After a meeting at SSL HQ, Gardener saw what the AWS consoles were capable of and soon invested in an AWS 948.
“I quickly realised that SSL had totally nailed it in terms of understanding how people work today; in minutes, you’ve got a full recall on this desk, which is phenomenal” he says. “And I am back to using channels – so the whole space and width thing is right there. Plus, it’s way more fun when you can be tactile. I love how you can flick between the E and G EQs instantly, and it makes perfect sense, as before I got the console I was using plugin versions of the SSL E and G channels – now I have the real thing.”
Gardener continues. “I am also astounded by its preamps. I have a lot of cool outboard kit, but recording directly from the SSL is amazing, as it’s just an incredible sounding console. I love the old boards, of course, and a lot of Ride tracks were mixed on old SSLs, but the AWS is so much more efficient than an older console. The DAW integration utilising the delta-Control automation is also brilliant; I’ve got my console keys set up for Logic, and I’ve got all my transport stuff right there at the push of a button.”
As a result of having the AWS, Gardener is getting more and more hands-on with the console, and is getting better results than ever before.
“Just the familiarity of the EQ – having it literally there, rather than going into the layers, I just love. And as I work with the AWS console, I am definitely coming out of the box more, and this digital-analogue hybrid set up is basically a best of both worlds situation. I’ve found that my mixes are improving dramatically as a result of having the SSL, and having the G Buss as my final buss compressor is fantastic. I really love what it does.”
Sessions are now underway at OX4: singer-songwriter, Susie Stapleton, was first through the doors, accompanied by Jim Jones Revue’s Gavin Jay, and Stranglers’ drummer, Jim Macaulay. The Stranglers themselves have been in the studio recording new material last month.
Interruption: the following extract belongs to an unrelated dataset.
First-principles data

r2SCANh predicts that rhombohedral AlIn15Sc16O48 (R3, No. 146) has a calculated bandgap of 4.9 eV. G₀W₀@r2SCAN predicts that rhombohedral Bi2Pb3Te6 (R-3m, No. 166) has a calculated G₀W₀ quasiparticle band gap of 1.10 eV. r2SCAN+rVV10 gives trigonal Cd3PCl3 (P-3m1, No. 164) a formation enthalpy of -1.0 eV per atom. r2SCAN gives rhombohedral GaSc3O6 (R-3, No. 148) a particle elongation (Gibbs–Wulff construction) of 1, a Wulff shape flatness of 1, a percentage area of the main crystallographic form in the equilibrium habit of 36 %, a ⟨γ⟩_Wulff of 1.461 J/m², a 5 nm particle formation energy of -3.271 eV per atom and a Wulff shape sphericity Ψ of 0.93. r2SCAN gives tetragonal Ir2MgY2 (P4/mbm, No. 127) a γ (most stable face and termination) of 0.96 J/m². r2SCAN+rVV10 gives orthorhombic CuNi2La2 (Immm, No. 71) a density of 7.92 g cm⁻³, a cohesive energy (E_coh) of 4.72 eV per atom and an electronic DOS g(E_F) of 0.791 per eV per atom. r2SCAN+rVV10 predicts that the (11-20) surface of Mg2Be17 (R-3m) has a surface energy γ of 1.9 J/m². r2SCAN gives a neutral Nb vacancy in NbIrSi (Pnma) (Nb-rich) a ΔE_f of 3.4 eV. r2SCAN, against HSE06's band edges predicts that interstitial Cl in wurtzite CdTe (P63mc) has a donor ionization energy ΔE_D from the conduction band edge of 1.07 eV, an acceptor level above the VBM of 0.48 eV and a depth of the defect's deepest level from the nearer band edge of 0.48 eV. HSE06 predicts that orthorhombic Ca23Ge4SbO32 (Amm2, No. 38) has a density of 3.66 g cm⁻³ and an energy above the lowest-energy combination of other phases of 121 meV/atom. r2SCAN gives Li3Fe2CrO6 (C2/m) a density of 4.35 g cm⁻³ and a cohesive energy (E_coh) of 4.94 eV per atom. r2SCAN gives orthorhombic Al3Zn2Y3 (Cmcm, No. 63) a density of 4.61 g cm⁻³, an energy above the lowest-energy combination of other phases of 6 meV/atom, a cohesive energy (E_coh) of 3.77 eV per atom and an electronic DOS g(E_F) of 0.46 per eV per atom.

“I feel so fortunate to be working in a room like this, purpose built by Studio Creations, where I can hear everything so perfectly, and I’m excited to see how the artists will respond in the coming projects” Gardener concludes. “The SSL AWS is definitely the new love of my life – and by the end of the year our studio extension will be complete, comprising a second control room and more artist space. If we continue as we’ve started, then I can only see us growing more in the future.”